Supporting Assad’s regime is not the Kremlin’s only goal in Syria. By taking an active role in steering the situation towards a better outcome, Russia, according to Fyodor Lukyanov, is trying to portray itself as a responsible actor on the world stage with the ability to find solutions. To that end, Putin has reached out to the US, emphasizing “the opportunity to work on joint problems together,” despite the chasm between him and Obama.
Between a Rock and a Hard Place
If the international community wants to put an end to the crisis, it has to choose between two undesirable consequences. On one hand, the United States and its allies can continue exploiting the situation in Syria by getting opposing sides to massacre one another. However, this approach has resulted in an unspeakable number of civilian casualties, and has provoked the migration of hundreds of thousands of refugees from the Middle East to Europe. On the flip side, perhaps it is more realistic to bite the bullet and accept the fact that Assad, as brutal a dictator as he is, is the lesser evil in this situation.
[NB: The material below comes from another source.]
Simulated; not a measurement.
{"material": "monolayer α-In₂Se₃ (octahedral In down) on graphite", "family": "contacts to monolayer semiconductors", "design": {"channel": "octa-down-In2Se3", "contact": "graphite", "face": null}, "system": "monolayer α-In₂Se₃ (octahedral In down) on graphite", "channel": "α-In₂Se₃ (octahedral In down)", "contact": "graphite", "contact_structure": "Bernal", "contact_face": "(0001)", "method": "One unstrained sheet on a slab of the contact, relaxed in r²SCAN+rVV10 by our DFT code, with 0.1 eV of Gaussian smearing, from a structure that the learned potential PET-MAD had chosen and relaxed. The free sheet's HSE06 band edges, with spin–orbit shifts from r²SCAN in VASP, are placed by the electrostatic potential at the sheet's innermost atoms. The values are the cells' weighted mean.", "check_against_measurements": {"summary": "Against published spectra of 18 monolayers on clean conductors (such as those of Bruix et al.), hole barriers were 0.20 eV off (root mean square, and 0.64 at worst), and the change from one channel to another 0.13 eV off, while three monolayer transistors' electron barriers (Xing et al. and Liu et al.) were 0.16 to 0.63 eV under the calculated ones. The change from one contact to another is much less sure: in those spectra it was 0.23 eV off, no better than predicting no change (0.20), and in devices, mostly of thicker flakes that were calculated as one sheet, it was 0.34 eV off against 0.42, a gain that rests on one laboratory's series, with only 5 of 14 large calculated changes measured at half their size or more. One more measured contact gave no result, as its relaxation didn't settle. A later comparison, with one spectrum each of MoSSe, WSSe, PtTe₂, phosphorene, arsenene and PbI₂ (such as that of Sakano et al.), was worse: their hole barriers were 0.38 eV off (0.73 for phosphorene), and a change of channel 0.41 eV, against 0.73 for predicting none. Beyond those, only the dichalcogenides of Mo and W, PtSe₂, InSe and GaSe were compared. The other properties, the metallic compounds and most of the other contacts weren't.", "properties": {"electron barrier": {"bar": "missed, with an error of 0.23 eV in a change of contact in spectra, against 0.20 for predicting no change, though it met the bar in devices and, over all the spectra, for a change of channel", "least_change_taken_as_resolved": "0.45 eV"}, "hole barrier": {"bar": "missed, with an error of 0.23 eV in a change of contact in spectra, against 0.20 for predicting no change, though it met the bar in devices and, over all the spectra, for a change of channel", "least_change_taken_as_resolved": "0.45 eV"}}, "failed": {"a barrier's change between two contacts, against spectra": "an error in a change of 0.23 eV, against a bar of 0.40 and 0.20 for predicting no change, though it beat that against devices"}}, "limits": "This is an ideal, clean and static contact to an undoped sheet, unlike a metal that is evaporated straight onto one. The free sheet's edges are moved rigidly, which leaves out the contact's screening of the gap and the mixing of their states. Barriers read from transistors can be far lower. Only pure Fe, Co and Ni have spin, and no charge density wave is looked for. The sheet can shift one thin slab's work function by up to about 0.3 eV.", "notes": ["its edges are moved with the potential at its middle, so once carriers enter a band that lies on one side, the barriers can be off by about 0.3 eV"], "definitions": "The electron barrier is the sheet's conduction edge less the Fermi level, and the hole barrier the Fermi level less its valence edge. The spacing is between the two facing planes of atoms. The work of separation parts the two without letting either relax.", "free_sheet": {"structure": "α", "lattice_A": [4.028, 4.028], "ionisation_energy_eV": 6.893, "electron_affinity_eV": 5.355}, "values": {"electron_barrier_eV": -0.1, "hole_barrier_eV": 1.637, "work_function_of_slab_underside_eV": 4.314, "vacuum_level_change_on_adding_sheet_eV": -0.338, "rigid_work_of_separation_J_per_m2": 0.304, "spacing_between_outer_planes_A": 3.458}, "cells": [{"contact_thickness": "3 layers", "contact_strains": [-0.0042, -0.0042], "area_A2": 98.35, "weight": 1, "values": {"electron_barrier_eV": -0.1, "hole_barrier_eV": 1.637, "work_function_of_slab_underside_eV": 4.314, "vacuum_level_change_on_adding_sheet_eV": -0.338, "rigid_work_of_separation_J_per_m2": 0.304, "spacing_between_outer_planes_A": 3.458}, "largest_force_eV_per_A": 0.017, "structure_from_learned_potential": {"cell_A": [[-2.014, 10.465, 0.0], [-8.056, -6.976, 0.0], [0.0, 0.0, 31.541]], "symbols": ["Se", "In", "Se", "In", "Se", "Se", "In", "Se", "In", "Se", "Se", "In", "Se", "In", "Se", "Se", "In", "Se", "In", "Se", "Se", "In", "Se", "In", "Se", "Se", "In", "Se", "In", "Se", "Se", "In", "Se", "In", "Se", "C", "C", "C", "C", "C", "C", "C", "C", "C", "C", "C", "C", "C", "C", "C", "C", "C", "C", "C", "C", "C", "C", "C", "C", "C", "C", "C", "C", "C", "C", "C", "C", "C", "C", "C", "C", "C", "C", "C", "C", "C", "C", "C", "C", "C", "C", "C", "C", "C", "C", "C", "C", "C", "C", "C", "C", "C", "C", "C", "C", "C", "C", "C", "C", "C", "C", "C", "C", "C", "C", "C", "C", "C", "C", "C", "C", "C", "C", "C", "C", "C", "C", "C", "C", "C", "C", "C", "C", "C", "C", "C", "C", "C", "C", "C", "C", "C", "C", "C", "C", "C", "C", "C", "C", "C", "C", "C", "C", "C", "C", "C", "C", "C", "C"], "positions_A": [[-6.82, -3.808, 24.539], [-6.823, -1.484, 23.3], [-6.819, -1.455, 20.788], [-4.806, -2.614, 19.114], [-6.818, -3.776, 17.798], [-8.833, -0.32, 24.541], [-8.836, 2.004, 23.302], [-8.835, 2.037, 20.789], [-6.828, 0.876, 19.118], [-8.84, -0.29, 17.806], [-4.808, -0.319, 24.537], [-4.807, 2.006, 23.303], [-4.81, 2.035, 20.791], [-2.797, 0.878, 19.125], [-4.81, -0.285, 17.814], [-6.821, 3.17, 24.537], [-6.821, 5.494, 23.301], [-6.824, 5.524, 20.788], [-4.813, 4.362, 19.122], [-6.83, 3.199, 17.804], [-0.779, -0.319, 24.537], [-0.78, 2.006, 23.302], [-0.778, 2.035, 20.789], [1.23, 0.878, 19.114], [-0.788, -0.285, 17.809], [-2.792, 3.17, 24.54], [-2.793, 5.495, 23.303], [-2.792, 5.523, 20.791], [-0.776, 4.362, 19.117], [-2.796, 3.203, 17.815], [-4.807, 6.658, 24.539], [-4.809, 8.982, 23.302], [-4.806, 9.011, 20.79], [-2.793, 7.852, 19.121], [-4.804, 6.685, 17.809], [-7.477, -4.609, 14.231], [-5.145, -3.875, 14.235], [-6.947, -2.222, 14.237], [-8.748, -0.57, 14.226], [-4.615, -1.489, 14.226], [-6.417, 0.164, 14.231], [-8.218, 1.817, 14.236], [-2.283, -0.754, 14.228], [-4.084, 0.899, 14.225], [-5.886, 2.55, 14.232], [-7.688, 4.204, 14.238], [0.05, -0.019, 14.227], [-1.752, 1.632, 14.228], [-3.555, 3.286, 14.224], [-5.356, 4.938, 14.232], [-1.223, 4.02, 14.227], [-3.024, 5.672, 14.234], [-4.826, 7.325, 14.225], [-2.494, 8.058, 14.228], [-0.375, 1.326, 14.228], [-6.099, -4.915, 14.236], [-7.901, -3.262, 14.231], [-1.647, 5.365, 14.229], [-5.569, -2.529, 14.235], [-7.37, -0.876, 14.232], [-9.172, 0.777, 14.228], [-3.237, -1.794, 14.226], [-5.039, -0.142, 14.222], [-6.84, 1.51, 14.237], [-8.642, 3.163, 14.235], [-2.919, 9.404, 14.224], [-2.707, 0.592, 14.229], [-4.508, 2.244, 14.226], [-6.31, 3.898, 14.232], [-2.176, 2.979, 14.223], [-3.979, 4.632, 14.232], [-5.781, 6.284, 14.229], [-3.448, 7.018, 14.231], [-7.526, -4.59, 10.679], [-5.194, -3.855, 10.679], [-6.996, -2.203, 10.679], [-8.798, -0.551, 10.679], [-4.664, -1.469, 10.679], [-6.466, 0.184, 10.679], [-8.268, 1.836, 10.679], [-2.332, -0.734, 10.679], [-4.134, 0.918, 10.679], [-5.936, 2.57, 10.679], [-7.738, 4.223, 10.679], [0.0, 0.0, 10.679], [-1.802, 1.652, 10.679], [-3.604, 3.305, 10.679], [-5.406, 4.957, 10.679], [-1.272, 4.039, 10.679], [-3.074, 5.691, 10.679], [-4.876, 7.344, 10.679], [-2.544, 8.078, 10.679], [-0.848, 2.693, 10.679], [-6.572, -3.549, 10.679], [-8.374, -1.897, 10.679], [-2.12, 6.732, 10.679], [-6.042, -1.163, 10.679], [-7.844, 0.49, 10.679], [-9.646, 2.142, 10.679], [-3.71, -0.428, 10.679], [-5.512, 1.224, 10.679], [-7.314, 2.876, 10.679], [-7.102, -5.936, 10.679], [-1.378, 0.306, 10.679], [-3.18, 1.958, 10.679], [-4.982, 3.611, 10.679], [-6.784, 5.263, 10.679], [-2.65, 4.345, 10.679], [-4.452, 5.997, 10.679], [-4.24, -2.815, 10.679], [-3.922, 8.384, 10.679], [-7.526, -4.59, 7.0], [-5.194, -3.855, 7.0], [-6.996, -2.203, 7.0], [-8.798, -0.551, 7.0], [-4.664, -1.469, 7.0], [-6.466, 0.184, 7.0], [-8.268, 1.836, 7.0], [-2.332, -0.734, 7.0], [-4.134, 0.918, 7.0], [-5.936, 2.57, 7.0], [-7.738, 4.223, 7.0], [0.0, 0.0, 7.0], [-1.802, 1.652, 7.0], [-3.604, 3.305, 7.0], [-5.406, 4.957, 7.0], [-1.272, 4.039, 7.0], [-3.074, 5.691, 7.0], [-4.876, 7.344, 7.0], [-2.544, 8.078, 7.0], [-0.424, 1.346, 7.0], [-6.148, -4.896, 7.0], [-7.95, -3.243, 7.0], [-1.696, 5.385, 7.0], [-5.618, -2.509, 7.0], [-7.42, -0.857, 7.0], [-9.222, 0.796, 7.0], [-3.286, -1.775, 7.0], [-5.088, -0.122, 7.0], [-6.89, 1.53, 7.0], [-8.692, 3.182, 7.0], [-2.968, 9.424, 7.0], [-2.756, 0.612, 7.0], [-4.558, 2.264, 7.0], [-6.36, 3.917, 7.0], [-2.226, 2.999, 7.0], [-4.028, 4.651, 7.0], [-5.83, 6.303, 7.0], [-3.498, 7.038, 7.0]]}, "structure_after_dft": {"cell_A": [[-2.014, 10.465, 0.0], [-8.056, -6.976, 0.0], [0.0, 0.0, 31.541]], "symbols": ["Se", "In", "Se", "In", "Se", "Se", "In", "Se", "In", "Se", "Se", "In", "Se", "In", "Se", "Se", "In", "Se", "In", "Se", "Se", "In", "Se", "In", "Se", "Se", "In", "Se", "In", "Se", "Se", "In", "Se", "In", "Se", "C", "C", "C", "C", "C", "C", "C", "C", "C", "C", "C", "C", "C", "C", "C", "C", "C", "C", "C", "C", "C", "C", "C", "C", "C", "C", "C", "C", "C", "C", "C", "C", "C", "C", "C", "C", "C", "C", "C", "C", "C", "C", "C", "C", "C", "C", "C", "C", "C", "C", "C", "C", "C", "C", "C", "C", "C", "C", "C", "C", "C", "C", "C", "C", "C", "C", "C", "C", "C", "C", "C", "C", "C", "C", "C", "C", "C", "C", "C", "C", "C", "C", "C", "C", "C", "C", "C", "C", "C", "C", "C", "C", "C", "C", "C", "C", "C", "C", "C", "C", "C", "C", "C", "C", "C", "C", "C", "C", "C", "C", "C", "C", "C", "C"], "positions_A": [[-6.819, -3.784, 24.261], [-6.82, -1.458, 23.031], [-6.819, -1.463, 20.516], [-4.804, -2.626, 18.844], [-6.82, -3.784, 17.522], [-8.834, -0.296, 24.263], [-8.834, 2.029, 23.03], [-8.834, 2.028, 20.515], [-6.82, 0.861, 18.85], [-8.836, -0.299, 17.527], [-4.806, -0.296, 24.262], [-4.806, 2.03, 23.031], [-4.806, 2.027, 20.516], [-2.792, 0.865, 18.848], [-4.805, -0.3, 17.526], [-6.82, 3.192, 24.262], [-6.82, 5.517, 23.029], [-6.82, 5.514, 20.513], [-4.807, 4.35, 18.846], [-6.82, 3.183, 17.524], [-0.778, -0.296, 24.262], [-0.778, 2.03, 23.03], [-0.777, 2.027, 20.514], [1.236, 0.864, 18.841], [-0.78, -0.298, 17.524], [-2.791, 3.192, 24.263], [-2.792, 5.518, 23.031], [-2.793, 5.515, 20.516], [-0.778, 4.352, 18.848], [-2.792, 3.19, 17.525], [-4.807, 6.68, 24.262], [-4.806, 9.005, 23.031], [-4.807, 9.003, 20.515], [-2.793, 7.841, 18.849], [-4.804, 6.674, 17.523], [-7.485, -4.608, 14.064], [-5.153, -3.874, 14.067], [-6.955, -2.221, 14.069], [-8.757, -0.569, 14.062], [-4.623, -1.487, 14.065], [-6.425, 0.165, 14.066], [-8.227, 1.817, 14.071], [-2.291, -0.753, 14.07], [-4.093, 0.9, 14.067], [-5.895, 2.552, 14.066], [-7.697, 4.204, 14.063], [0.041, -0.018, 14.063], [-1.761, 1.634, 14.07], [-3.563, 3.286, 14.064], [-5.365, 4.939, 14.067], [-1.231, 4.02, 14.067], [-3.033, 5.673, 14.074], [-4.835, 7.325, 14.064], [-2.503, 8.06, 14.068], [-0.383, 1.328, 14.066], [-6.107, -4.914, 14.064], [-7.909, -3.262, 14.067], [-1.655, 5.367, 14.068], [-5.577, -2.527, 14.07], [-7.379, -0.875, 14.066], [-9.181, 0.777, 14.066], [-3.245, -1.793, 14.068], [-5.047, -0.141, 14.062], [-6.849, 1.512, 14.07], [-8.651, 3.164, 14.068], [-2.927, 9.406, 14.065], [-2.715, 0.594, 14.074], [-4.517, 2.246, 14.067], [-6.319, 3.898, 14.064], [-2.185, 2.98, 14.063], [-3.987, 4.632, 14.071], [-5.789, 6.285, 14.065], [-3.457, 7.019, 14.07], [-7.526, -4.59, 10.728], [-5.194, -3.855, 10.728], [-6.996, -2.203, 10.728], [-8.798, -0.551, 10.728], [-4.664, -1.469, 10.728], [-6.466, 0.184, 10.728], [-8.268, 1.836, 10.728], [-2.332, -0.734, 10.728], [-4.134, 0.918, 10.728], [-5.936, 2.57, 10.728], [-7.738, 4.223, 10.728], [0.0, 0.0, 10.728], [-1.802, 1.652, 10.728], [-3.604, 3.305, 10.728], [-5.406, 4.957, 10.728], [-1.272, 4.039, 10.728], [-3.074, 5.691, 10.728], [-4.876, 7.344, 10.728], [-2.544, 8.078, 10.728], [-0.848, 2.693, 10.728], [-6.572, -3.549, 10.728], [-8.374, -1.897, 10.728], [-2.12, 6.732, 10.728], [-6.042, -1.163, 10.728], [-7.844, 0.49, 10.728], [-9.646, 2.142, 10.728], [-3.71, -0.428, 10.728], [-5.512, 1.224, 10.728], [-7.314, 2.876, 10.728], [-7.102, -5.936, 10.728], [-1.378, 0.306, 10.728], [-3.18, 1.958, 10.728], [-4.982, 3.611, 10.728], [-6.784, 5.263, 10.728], [-2.65, 4.345, 10.728], [-4.452, 5.997, 10.728], [-4.24, -2.815, 10.728], [-3.922, 8.384, 10.728], [-7.526, -4.59, 7.382], [-5.194, -3.855, 7.382], [-6.996, -2.203, 7.382], [-8.798, -0.551, 7.382], [-4.664, -1.469, 7.382], [-6.466, 0.184, 7.382], [-8.268, 1.836, 7.382], [-2.332, -0.734, 7.382], [-4.134, 0.918, 7.382], [-5.936, 2.57, 7.382], [-7.738, 4.223, 7.382], [0.0, 0.0, 7.382], [-1.802, 1.652, 7.382], [-3.604, 3.305, 7.382], [-5.406, 4.957, 7.382], [-1.272, 4.039, 7.382], [-3.074, 5.691, 7.382], [-4.876, 7.344, 7.382], [-2.544, 8.078, 7.382], [-0.424, 1.346, 7.382], [-6.148, -4.896, 7.382], [-7.95, -3.243, 7.382], [-1.696, 5.385, 7.382], [-5.618, -2.509, 7.382], [-7.42, -0.857, 7.382], [-9.222, 0.796, 7.382], [-3.286, -1.775, 7.382], [-5.088, -0.122, 7.382], [-6.89, 1.53, 7.382], [-8.692, 3.182, 7.382], [-2.968, 9.424, 7.382], [-2.756, 0.612, 7.382], [-4.558, 2.264, 7.382], [-6.36, 3.917, 7.382], [-2.226, 2.999, 7.382], [-4.028, 4.651, 7.382], [-5.83, 6.303, 7.382], [-3.498, 7.038, 7.382]]}}], "notes_on_the_results": {"notes": ["the sheet is polar, so its ionisation energy and affinity are those of the side that faces the contact; on the free sheet's far side the vacuum level differs from that side's by −1.36 eV, in r²SCAN", "in the slab's own method the sheet's conduction edge lies at −0.23 eV from the Fermi level, so with 0.1 eV of smearing electrons enter that band and hold the Fermi level there; the electron barrier uses HSE06's edge with its spin–orbit shift, which lies at +0.13 eV from that one"]}, "run_times": ["starting structure from the learned potential PET-MAD (149 atoms): 85 s on 16 vCPUs (AMD EPYC).", "r²SCAN+rVV10 relaxation in our DFT code (149 atoms): 1,117 s on 60 vCPUs (Intel Xeon).", "r²SCAN+rVV10 single point in our DFT code (149 atoms): 142 s on 60 vCPUs (AMD EPYC).", "r²SCAN+rVV10 single points on the whole and its two parts in our DFT code (149 atoms): 166 s on 60 vCPUs (AMD EPYC)."]}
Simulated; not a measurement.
{"formula": "YbPuRu2", "space_group": "R-3m", "property": "orbital make-up of the electronic states", "method": {"name": "r²SCAN, with Löwdin's projections of the states", "program": "our DFT code", "known_error": "In our tests on 61 crystals, our DFT code and VASP agreed within 0.05 eV on a centre and 1 point on a share nine times in ten, but another choice of orbitals often changes a share by 10 to 60% of itself, and typically moves a centre by 0.1 eV, or by 0.3 for an early metal's d and 0.7 for a metal's p."}, "notes": ["Our DFT code projects the states on free atoms' orbitals, made orthogonal by Löwdin's method, and our own script averages over energy, so counts and shares are approximate.", "A shell's centre is the mean energy of the middle 80% of its filled states, over all its element's atoms, and its marks are the means around their 10% and 90% points. Its count includes its share of the bonds, so a formally empty shell has one too.", "Energies are from the Fermi level, and states are counted down to −12 eV, or −17 for Yb 5d and Pu 6d. A shell may have gaps between its marks, so its centre is a mean and needn't be a level. Weight in a distant band can pull a mark far out, and the centre too.", "In reality the 5f states of Pu are much changed by spin–orbit coupling and by correlation, which are left out, so their figures are only a rough guide.", "Densities of states are of both spins, and are converged to about 5%, except beside narrow peaks and in dips. Those at the Fermi level are averaged over about 0.1 eV, so beside a steep edge they take in its tail.", "The rest of the states lies in shells that aren't named, such as most elements' outer s, or in no orbital, as between the atoms. Most metals' empty p shells aren't projected on, so their neighbours' counts and shares take in part of that weight.", "The d shells of Yb and Pu are wide enough to take in part of the neighbours' states, so their weight in the filled states and at the Fermi level can be too high.", "These states are calculated without spin–orbit coupling, which would split Yb 4f.", "The remaining notes are on the crystal's structure and ground state.", "r²SCAN binds trivalent Yb too weakly, by about 0.6 eV for each Yb atom beyond its usual error, and divalent YbCl₂ by 0.4, in our tests against measurement. It also puts Yb's filled 4f levels too high, which narrows the gap of a compound of divalent Yb or closes it.", "A partly filled 5f shell has several states in r²SCAN, and a calculation can end in one that is up to 0.1 eV per atom above the lowest, with another gap and another ranking of the magnetic orders. In our tests, r²SCAN's volumes for metals with moments on plutonium ran from 6% too small to 10% too large.", "The ground state's moments on plutonium are the spins alone, without the orbital moments that spin–orbit coupling brings. The real moments on plutonium, and their order, may be quite different, and in many such metals they vanish.", "Spin–orbit coupling, which is left out, splits the 5f bands of plutonium, and DFT can miss strong correlation in them, so the real states at the Fermi level may be quite different.", "r²SCAN can give a metal moments that are too large, or that the real one lacks, and can choose the wrong order."], "values": {"filled_shells": {"Yb 5d": {"electrons_per_atom": 1.7, "centre_eV": -2.35, "lower_mark_eV": -3.8, "upper_mark_eV": -0.6}, "Yb 4f": {"electrons_per_atom": 13.5, "centre_eV": -0.82, "lower_mark_eV": -1.4, "upper_mark_eV": -0.4}, "Pu 6d": {"electrons_per_atom": 2.6, "centre_eV": -2.8, "lower_mark_eV": -4.0, "upper_mark_eV": -0.9}, "Pu 5f": {"electrons_per_atom": 5.3, "centre_eV": -1.39, "lower_mark_eV": -2.8, "upper_mark_eV": -0.4}, "Ru 4d": {"electrons_per_atom": 7.2, "centre_eV": -2.4, "lower_mark_eV": -3.7, "upper_mark_eV": -0.8}}, "states_at_the_fermi_level_per_eV_per_atom": 1.17, "mean_states_per_eV_per_atom_in_ranges_from_the_fermi_level": {"−1.5 to 0 eV": 3.35, "−0.3 to 0 eV": 1.35, "0 to 0.3 eV": 1.11, "0 to 1.5 eV": 1.01}, "shares_at_the_fermi_level_percent": {"Yb 4f": 38, "Ru 4d": 24, "Pu 5f": 20, "Yb 5d": 6, "Pu 6d": 6, "the rest": 6}, "states_at_the_fermi_level_per_eV_per_atom_of_its_element": {"Yb 5d": 0.29, "Yb 4f": 1.76, "Pu 6d": 0.28, "Pu 5f": 0.94, "Ru 4d": 0.56}}, "structure": {"cell": {"a": 5.014, "c": 10.705}, "sites": [["Yb", "3a", 0, 0, 0], ["Pu", "3b", 0, 0, 0.5], ["Ru", "6c", 0, 0, 0.2755]], "relaxed_in": "r²SCAN", "starting_structure": "a calculated one from the Alexandria database"}, "ground_state": {"method": "r²SCAN", "program": "our DFT code", "energy_above_hull_meV_per_atom": 0, "magnetic_order": "ferrimagnetic"}, "notes_on_the_results": {"notes": ["Within 1.5 eV of the Fermi level the density of states, per eV and atom and averaged over about 0.1 eV, is highest (6.97) at −0.90 eV. It stays above half of that from −1.13 to −0.43 eV. Within 1.5 eV of the Fermi level it is lowest (0.61) at +1.40 eV."]}, "run_times": {"this_property": ["Our DFT code, r²SCAN single point with density of states (4 atoms, 9×9×9 k-mesh, 16×16×16 k-mesh for the density of states, spin-polarised): 66 s on 16 vCPUs (AMD EPYC)."]}}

Of course, it would be wrong to claim that keeping Assad in power is an acceptable solution for Syria. His unrestricted and often indiscriminate use of force against civilians has been widely documented. He has used chemical weapons such as Sarin and chlorine gas, improvised ‘barrel bombs’ packed with gasoline and shrapnel, and heavy artillery against resistant towns. At the same time, however, Assad has cooperated with some Western demands, such as when he handed over large amounts of chemical weapons after being threatened with a US invasion, and even offering to relinquish power if the West stopped supporting rebel groups – a solution offered by Russian negotiations in 2012 that Washington rejected. Despite the indefensible atrocities committed by the Syrian president, the alternative is even worse.
If the U.S. does manage to overthrow Assad, then what about ISIS? Currently, the Syrian government has been losing ground against the group – the very reason why Russia became involved in the first place. How could creating yet another power vacuum in Syria improve the region’s disastrous security situation? One does not have to look far to see that Western efforts in overthrowing Middle Eastern dictatorships have utterly failed: Libya is in a state of crisis, and the Iraqi government is barely beating back ISIS – even with extensive NATO air support and help from the Kurdish Peshmerga. When comparing the current chaos in Iraq, Libya and Syria to the condition of those countries prior to the Bush Doctrine, it appears that a repressive peace is better than leaving people to their own devices after uprooting what little security and political stability they had. In supporting Assad, Russia may actually have the better argument, regardless of how unpleasant the ramifications may be.